You dear friends go where Jesus goes because you've been joined to Him by Baptism. Death can no more swallow you than it did Jesus. You are no more at the mercy of death than Jesus. Death doesn't decide when you're number is up or put names on bullets. Death too is a servant of King Jesus. It can do no more and no less than what your King Jesus wants.

Open our eyes, O Lord, that we might fix them on Jesus the Author and Perfecter of our Faith. Fix them on Jesus as He comes in the Holy Supper right into this time and into this space, right to our altar, into our very hands and mouths. Christ Jesus comes to a time and space threatened by terrorists and war. Christ Jesus comes to hands that may tremble and mouths that might quiver. He comes under weak Bread and Wine, but He comes as no weakling. He comes as the Ruler of Satan, Death, and War. He comes as the King over everything above the earth, on the earth and even under the earth. Open your eyes and see that the One who gladly gives you His Body to eat and His Blood to drink surely will never withhold any good thing from you.
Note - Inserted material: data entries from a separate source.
{"formula": "tetragonal La5SnSb2", "sg": "I4/mcm, no. 140", "xc": "ML-r²SCAN", "interband contribution to ε_2 at 1.5 eV": 16}
{"formula": "cubic FeAuZnAl", "sg": "F-43m, no. 216", "xc": "ML-r²SCAN", "interband contribution to ε_2 at 1.5 eV": 26}
{"formula": "monoclinic Sr4TeSeBr2", "sg": "P2/m, no. 10", "xc": "ML-r2SCAN+rVV10", "interband contribution to ε_2 at 1.5 eV": 1.8}
{"formula": "rhombohedral TaV2C2", "sg": "R-3m, no. 166", "xc": "ML-r²SCAN", "interband contribution to ε_2 at 1.5 eV": 27}
{"formula": "orthorhombic Sc4Y3In4", "sg": "Immm, no. 71", "xc": "ML-r²SCAN", "interband contribution to ε_2 at 1.5 eV": 24}
{"formula": "Ta2CrGe9Se12S6", "sg": "C2/m", "xc": "ML-r2SCAN+rVV10", "interband contribution to ε_2 at 1.5 eV": 4.9}
{"formula": "Al15Ga16Co5Pt6", "sg": "P-3m1", "xc": "ML-r²SCAN", "interband contribution to ε_2 at 1.5 eV": 20}
{"formula": "hexagonal SmMg2Si9", "sg": "P63/mmc, no. 194", "xc": "ML-r²SCAN", "interband contribution to ε_2 at 1.5 eV": 35}
{"formula": "Ba2Ca4Ni", "sg": "I4/mmm", "xc": "ML-r²SCAN", "interband contribution to ε_2 at 1.5 eV": 14}
{"formula": "Ca3Nb2Co4Pd4", "sg": "P4/mmm", "xc": "ML-r²SCAN", "interband contribution to ε_2 at 1.5 eV": 27}
{"formula": "tetragonal Ta14TiAl2Sn3", "sg": "P4/nmm, no. 129", "xc": "ML-r²SCAN", "interband contribution to ε_2 at 1.5 eV": 28}
{"formula": "rhombohedral YMg2CuAu4", "sg": "R-3m, no. 166", "xc": "ML-r²SCAN", "interband contribution to ε_2 at 1.5 eV": 23}
{"formula": "orthorhombic W3Ru4Ga", "sg": "Pmmm, no. 47", "xc": "ML-r²SCAN", "interband contribution to ε_2 at 1.5 eV": 34}
{"formula": "orthorhombic Mg8ScRh2Au4", "sg": "Cmcm, no. 63", "xc": "ML-r²SCAN", "interband contribution to ε_2 at 1.5 eV": 24}
{"formula": "tetragonal Fe5Al2B", "sg": "I4/mcm, no. 140", "xc": "ML-r²SCAN", "interband contribution to ε_2 at 1.5 eV": 23}
{"formula": "orthorhombic YB3", "sg": "Pmc21, no. 26", "xc": "ML-r²SCAN", "interband contribution to ε_2 at 1.5 eV": 15}
{"formula": "orthorhombic Y3TaB5Pd2", "sg": "Immm, no. 71", "xc": "ML-r²SCAN", "interband contribution to ε_2 at 1.5 eV": 21}
{"formula": "tetragonal Sc3PdN2Te2", "sg": "I4mm, no. 107", "xc": "ML-r²SCAN", "interband contribution to ε_2 at 1.5 eV": 5.1}
{"formula": "monoclinic P6SbTe3S2", "sg": "C2/m, no. 12", "xc": "ML-r2SCAN+rVV10", "interband contribution to ε_2 at 1.5 eV": 11}
{"formula": "tetragonal CaNi2P4", "sg": "I4/mmm, no. 139", "xc": "ML-r²SCAN", "interband contribution to ε_2 at 1.5 eV": 12}
{"formula": "tetragonal Ca2Mg3Al6Sn4PdRh3", "sg": "P-4m2, no. 115", "xc": "ML-r²SCAN", "interband contribution to ε_2 at 1.5 eV": 16}
{"formula": "Ba5PRhN4", "sg": "F222", "xc": "ML-r2SCAN+rVV10", "interband contribution to ε_2 at 1.5 eV": 4.5}
{"formula": "orthorhombic RuInP", "sg": "Pnma, no. 62", "xc": "ML-r²SCAN", "interband contribution to ε_2 at 1.5 eV": 19}
{"formula": "orthorhombic Ni14CuSi", "sg": "Amm2, no. 38", "xc": "ML-r²SCAN", "interband contribution to ε_2 at 1.5 eV": 30}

Compound & Symmetry & Case & Functional & Remark & Result \\
\hline
Rb₂PtCl₆ & Fm3̄m & Mn-for-Pt substitution (Mn_{Pt}) & ML-r²SCAN+rVV10 with HSE06 band edges & further charges may be stable & acceptor ionization energy (-1/0) 2.41 eV \\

Read your Lenten devotions this week. Pray the Collect for today again and again. See with open eyes that the Almighty God knows "we of ourselves have no strength" and so He, through Jesus, must "keep us both outwardly and inwardly that we may be defended from all adversities that may happen to the body and from all evil thoughts that may assault and hurt the soul." Do you see Jesus striding confidently across the battlefields of this earth to hold you, to comfort you, to rescue you? It doesn't matter if you see Him or not. He is there, and He is here. Amen.